TV: The Twilight Zone (2019): Episodes 1 and 2 - Reviewed

Jordan Peele solidified himself in recent years as a fantastic storyteller, with the Oscar-winning Get Out and his most recent endeavor, Us, sweeping theaters everywhere now. It would only seem natural that he would find himself in a project such as a Twilight Zone reboot. The third such remake finds the anthology series with a host of guest stars in a modern setting, naturally, and for the most part the tales told retain the spirit and aura that the original series held together so well and consistently. CBS’s All Access streaming service released the first episode online for free and the second one for subscribers last night, so already we’ve gotten a healthy double serving of what is to come.

Episode 1: The Comedian

Laugh, and the world laughs with you; Weep, and you weep alone. – “Solitude” by Ella Wheeler Wilcox

The opening story in this anthology remake proves effective at capturing a little bit of that old magic that Rod Serling put into his stories, even if it does lose itself in its own ambiguity for the sake of it. Real-life standup comedian and Oscar-winning writer of The Big Sick Kumail Nanjiani guest stars in the pilot; concerning a failed comedian who spends his nights unsuccessfully trying to entertain bar crowds. His opening joke (repeated multiple times throughout the episode) is painfully unfunny, almost trying to draw comedy from outright public controversy or sensitive hot button topics. One night after a mysterious encounter with a stranger (an enigmatic Tracy Morgan) he finds that jokes about his own personal life and the people he knows starts to draw laughs from the crowd. 
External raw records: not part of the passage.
V (atom 2 and its equivalents): n₀ = 3.6771, χ₀ = -0.3581 eV⁻¹, χ = -0.1411 eV⁻¹, U = 4.293 eV
V (atom 3 and its equivalents): n₀ = 3.6840, χ₀ = -0.3531 eV⁻¹, χ = -0.1409 eV⁻¹, U = 4.265 eV



Occupation-matrix control in r²SCAN+U, polymorph S3, V with 1 electrons: 5 of 5 starts converged (the shell has 5 high-spin fillings), and the lowest 5 are listed
start            above lowest (eV an ion)  gap (eV)  moments (μB)
↑ xy, ↓ none     0.0000                    0.00      V |m| 2.55 to 2.76 Po |m| 0.00 to 0.12
↑ yz, ↓ none     0.0013                    0.00      V |m| 2.54 to 2.76 Po |m| 0.00 to 0.11
↑ x2-y2, ↓ none  0.0222                    0.00      V |m| 2.52 to 2.75 Po |m| 0.04 to 0.14
↑ xz, ↓ none     0.0224                    0.00      V |m| 2.53 to 2.75 Po |m| 0.03 to 0.12
↑ z2, ↓ none     0.1110                    0.00      V |m| 2.52 to 2.59 Po |m| 0.05 to 0.19

The routes to the ground state at that U, polymorph S3. Each is named for its start, which the run is free to leave. The fillings tried have the nominal charge's count of electrons, or one within an electron of it. Where none of them beat the state that the search began with, an element's lowest filling is that state's
route                          E (eV)         gap (eV)  moments (μB)
lowest of all                  -228750.91223  0.0       V -2.71,+2.76,-2.51,+2.52 Po |m| 0.00 to 0.12
each element's lowest filling  -228750.69292  0.0       V +2.75,+2.76,+2.55,+2.55 Po |m| 0.00 to 0.12
Our code's search              -228750.91223  0.0       V -2.71,+2.76,-2.51,+2.52 Po |m| 0.00 to 0.12
U-ramping                      not converged            none

Unlike fillings after relaxation of the cell and atoms in r²SCAN+U+D4, polymorph S3. The spin orders are calculated on filling 1
state                      atoms  volume (Å³ an atom)  space group  E (eV)         gap (eV)  moments (μB)
filling 1                  20     34.768               P1           -228762.32536  0.0       V +2.85,+2.84,+2.79,+2.79
filling 2 (stopped short)  20     33.421               P1           -228758.47008  0.0       V +2.51,+2.51,+2.75,+2.57 Po |m| 0.03 to 0.14

The primitive cell to which the supercells and wavevectors below refer, and its spins, polymorph S3
a =   7.8795  -0.0370  -0.6002  (Å; length 7.902)
b =   0.0438   6.9022  -0.0460  (Å; length 6.902)
c =  -0.2741  -0.0382  12.8063  (Å; length 12.809)
element  fractional position   moment (μB)
V        0.0000 0.2496 0.4993  +2.85
V        0.4947 0.0008 0.4955  +2.84
V        1.0000 0.7507 0.4993  +2.79
V        0.5050 0.4995 0.5052  +2.79


The order that is called the lowest from here on, polymorph S3
uduududd in 100/020/001
By total energy a primitive cell, a run in another supercell lies below it, because the two supercells' parallel starts differ by more than its lead over that run. That can come from their k-meshes, or from a parallel start trapped in a higher state, which would flatter its supercell's orders, so this order may not be the lowest.







The lowest order after its own relaxation in r²SCAN+U+D4, polymorph S3. A supercell has its own k-mesh, so this energy doesn't compare with the primitive cell's
state         atoms  volume (Å³ an atom)  space group  E (eV)         gap (eV)  moments (μB)
lowest order  40     34.76                P1           -457524.65355  1.054     V +2.81,-2.81,+2.79,+2.79,-2.81,+2.81,-2.79,-2.79


Our DFT code, the lowest of the runs with spin–orbit coupling, polymorph S3. Fully relativistic potentials give this energy a zero of its own.
  R²SCAN+U gives a shell that isn't half full too little orbital moment, in an f shell by several times, so its orbital and total
  moments here are unreliable
Magnetization: |M| = 0.0000 μB,  M = (-0.0000, +0.0000, -0.0000) μB
E sigma→0 (E₀):  -455988.580180 eV
--- Hubbard shell moments (per corrected site; Tr N in electrons; μ in μ_B) ---
  shell 0 (V): Tr N=3.5745  μ_S=(+3.0584, -0.2070, -0.0496)  μ_L=(+0.0136, -0.0059, +0.0151)  μ=(+3.0721, -0.2129, -0.0345)
  shell 1 (V): Tr N=3.5572  μ_S=(-3.0582, +0.2062, +0.0493)  μ_L=(-0.0087, +0.0029, -0.0126)  μ=(-3.0670, +0.2091, +0.0367)
  shell 2 (V): Tr N=3.5576  μ_S=(+3.0609, -0.2055, -0.0505)  μ_L=(+0.0078, +0.0011, +0.0125)  μ=(+3.0688, -0.2044, -0.0381)
  shell 3 (V): Tr N=3.5435  μ_S=(+3.0618, -0.2064, -0.0494)  μ_L=(+0.0050, -0.0019, +0.0095)  μ=(+3.0669, -0.2083, -0.0399)
  shell 4 (V): Tr N=3.5745  μ_S=(-3.0584, +0.2070, +0.0496)  μ_L=(-0.0136, +0.0059, -0.0151)  μ=(-3.0721, +0.2129, +0.0345)
  (the other shells' lines are left out)



Our DFT code, high-frequency dielectric response in HSE06, polymorph S3
The run had next to no gap, or gave an implausible tensor, so it sets no share of exact exchange, and the final method is HSE06+D4.



Starting structure, polymorph S40, from a relaxation in r²SCAN+rVV10 that didn't meet its tolerances
atoms  volume (Å³ an atom)
60     32.687

Our DFT code, linear response in r²SCAN+U, polymorph S40, in a first state, with U in = V 4.0 eV, cell repeated 1×1×1
Crystal: 60 atoms, lattice volume = 1961.200 Å³
V (atom 0 and its equivalents): n₀ = 3.6972, χ₀ = -0.2980 eV⁻¹, χ = -0.1350 eV⁻¹, U = 4.055 eV
V (atom 1 and its equivalents): n₀ = 3.7211, χ₀ = -0.3282 eV⁻¹, χ = -0.1379 eV⁻¹, U = 4.212 eV
V (atom 2 and its equivalents): n₀ = 3.6889, χ₀ = -0.3329 eV⁻¹, χ = -0.1455 eV⁻¹, U = 3.889 eV
V (atom 3 and its equivalents): n₀ = 3.5577, χ₀ = -0.3235 eV⁻¹, χ = -0.1422 eV⁻¹, U = 3.959 eV
V (atom 4 and its equivalents): n₀ = 3.6421, χ₀ = -0.3846 eV⁻¹, χ = -0.1472 eV⁻¹, U = 4.201 eV
V (atom 5 and its equivalents): n₀ = 3.6379, χ₀ = -0.3683 eV⁻¹, χ = -0.1450 eV⁻¹, U = 4.184 eV
V (atom 6 and its equivalents): n₀ = 3.6041, χ₀ = -0.3538 eV⁻¹, χ = -0.1454 eV⁻¹, U = 4.051 eV
V (atom 7 and its equivalents): n₀ = 3.6801, χ₀ = -0.3160 eV⁻¹, χ = -0.1429 eV⁻¹, U = 3.856 eV
(the other sites' lines are left out, though they count in each element's mean)

Our DFT code, linear response in r²SCAN+U, polymorph S40, in the lowest state of the search below, with U in = V 4.03 eV, cell repeated 1×1×1
Crystal: 60 atoms, lattice volume = 1961.200 Å³
V (atom 0 and its equivalents): n₀ = 3.6837, χ₀ = -0.2855 eV⁻¹, χ = -0.1327 eV⁻¹, U = 4.038 eV
V (atom 1 and its equivalents): n₀ = 3.7164, χ₀ = -0.3210 eV⁻¹, χ = -0.1368 eV⁻¹, U = 4.202 eV
V (atom 2 and its equivalents): n₀ = 3.7211, χ₀ = -0.2983 eV⁻¹, χ = -0.1397 eV⁻¹, U = 3.839 eV
V (atom 3 and its equivalents): n₀ = 3.5550, χ₀ = -0.3250 eV⁻¹, χ = -0.1427 eV⁻¹, U = 3.951 eV
V (atom 4 and its equivalents): n₀ = 3.6373, χ₀ = -0.3806 eV⁻¹, χ = -0.1467 eV⁻¹, U = 4.197 eV
V (atom 5 and its equivalents): n₀ = 3.6427, χ₀ = -0.3701 eV⁻¹, χ = -0.1450 eV⁻¹, U = 4.196 eV
V (atom 6 and its equivalents): n₀ = 3.5533, χ₀ = -0.3623 eV⁻¹, χ = -0.1484 eV⁻¹, U = 3.980 eV
V (atom 7 and its equivalents): n₀ = 3.7341, χ₀ = -0.3103 eV⁻¹, χ = -0.1436 eV⁻¹, U = 3.776 eV
(the other sites' lines are left out, though they count in each element's mean)



Occupation-matrix control in r²SCAN+U, polymorph S40, V with 1 electrons: 5 of 5 starts converged (the shell has 5 high-spin fillings), and the lowest 5 are listed
start            above lowest (eV an ion)  gap (eV)  moments (μB)
↑ xz, ↓ none     0.0000                    0.03      V |m| 2.48 to 2.74 Po |m| 0.00 to 0.23
↑ yz, ↓ none     0.0000                    0.02      V |m| 2.48 to 2.74 Po |m| 0.00 to 0.23
↑ z2, ↓ none     0.0011                    0.04      V |m| 2.48 to 2.73 Po |m| 0.00 to 0.30
↑ xy, ↓ none     0.0069                    0.00      V |m| 2.50 to 2.69 Po |m| 0.01 to 0.25
↑ x2-y2, ↓ none  0.0368                    0.03      V |m| 2.51 to 2.70 Po |m| 0.00 to 0.29

The routes to the ground state at that U, polymorph S40. Each is named for its start, which the run is free to leave. The fillings tried have the nominal charge's count of electrons, or one within an electron of it. Where none of them beat the state that the search began with, an element's lowest filling is that state's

It’s a slow and unconvincing start, but once you start to realize where the bizarre reality lies within the story, that’s when the real Twilight Zone magic starts to show itself. It’s a better-made human drama that successfully implements the aura of weirdness that made Serling’s series so endearing over the years. Perhaps it’s that bit of star power added into these guest starring episodes that will lend some more power to performances than what may initially be seen on standard television- only time will tell how well this series will stand on its own.

But that’s another great thing about this Twilight Zone reboot: the myriad of possibilities from its lineup of A-list guest actors should add a much-needed bit of spice to an already fascinating series. 

Episode 2: Nightmare at 30,000 Feet

One of the most popular episodes of the original series, Nightmare at 20,000 Feet has found itself the subject of numerous parodies throughout the years and still remains one of its most effective and terrifying takes on psychological horror. Its 2019 update Nightmare at 30,000 Feet takes the story to the new millennium (and an extra 10,000 feet higher) in a more original story than you’d think. A man’s podcast begins describing his flight in detail and predicting events that will happen, seemingly forewarning him that everyone on the plane will be dead in a matter of minutes. What follows is a kind of tense set of happenings not unlike the Liam Neeson vehicle Non-Stop, but somehow far more engaging.

The guest star this time around is Adam Scott (Step Brothers and Krampus), delivering a considerably more convincing performance than the first episode. It’s interesting to note how cowriters Peele and Marco Ramirez tweak the story into modernization and change certain aspects of the base plot to have it less of a remake and more of its own thing. If more episodes of this Twilight Zone saga prove to be great spiritual updates of some of the better parts of the original series, then maybe there’s potential for an effective series that successfully capitalizes on its source material. New stories will be more than welcome, of course, but I believe that loving nods to some of the best fan-favorite episodes would be fun to watch, at least in an experimental sense (like Van Sant’s Psycho remake but, you know, actually good). 

Nightmare at 30,000 Feet should be regarded as a proof of concept for this series: a fascinating example that there is some truly great potential that can be gleaned from this remake if its concepts are executed efficiently. With people like Jordan Peele behind the scenes, there’s no doubt that this should be a successful endeavor on his and CBS’s part. The opening sequence alone in each episode feels modern yet familiar, nothing is lost from the original’s charm that made that intro so thrilling to watch at the start of each and every episode. Peele being the host/narrator of the episodes should offer a more familiar face to viewers as well; and his presence has even proven more than effective at carrying these stories as they air or premiere on our screens. 

It’s possible that this series will experience its fair share of mishaps- the original series did once in a while, after all, and “The Comedian” wasn’t exactly the best episode to kick off the series with- but there have been plenty of television series over the years that have overcome weak introductions. I, like many others I would assume, have some faith in this update, and keeping Serling’s name as creator of the show adds that hint of authenticity that makes it that much better to watch. It’s clearly the loving labor of many a fan of the original; and with a tremendous amount of talent and inspiration behind the scenes of its production, it’s probably safe to say that we shouldn’t have too much to worry about in its effectiveness.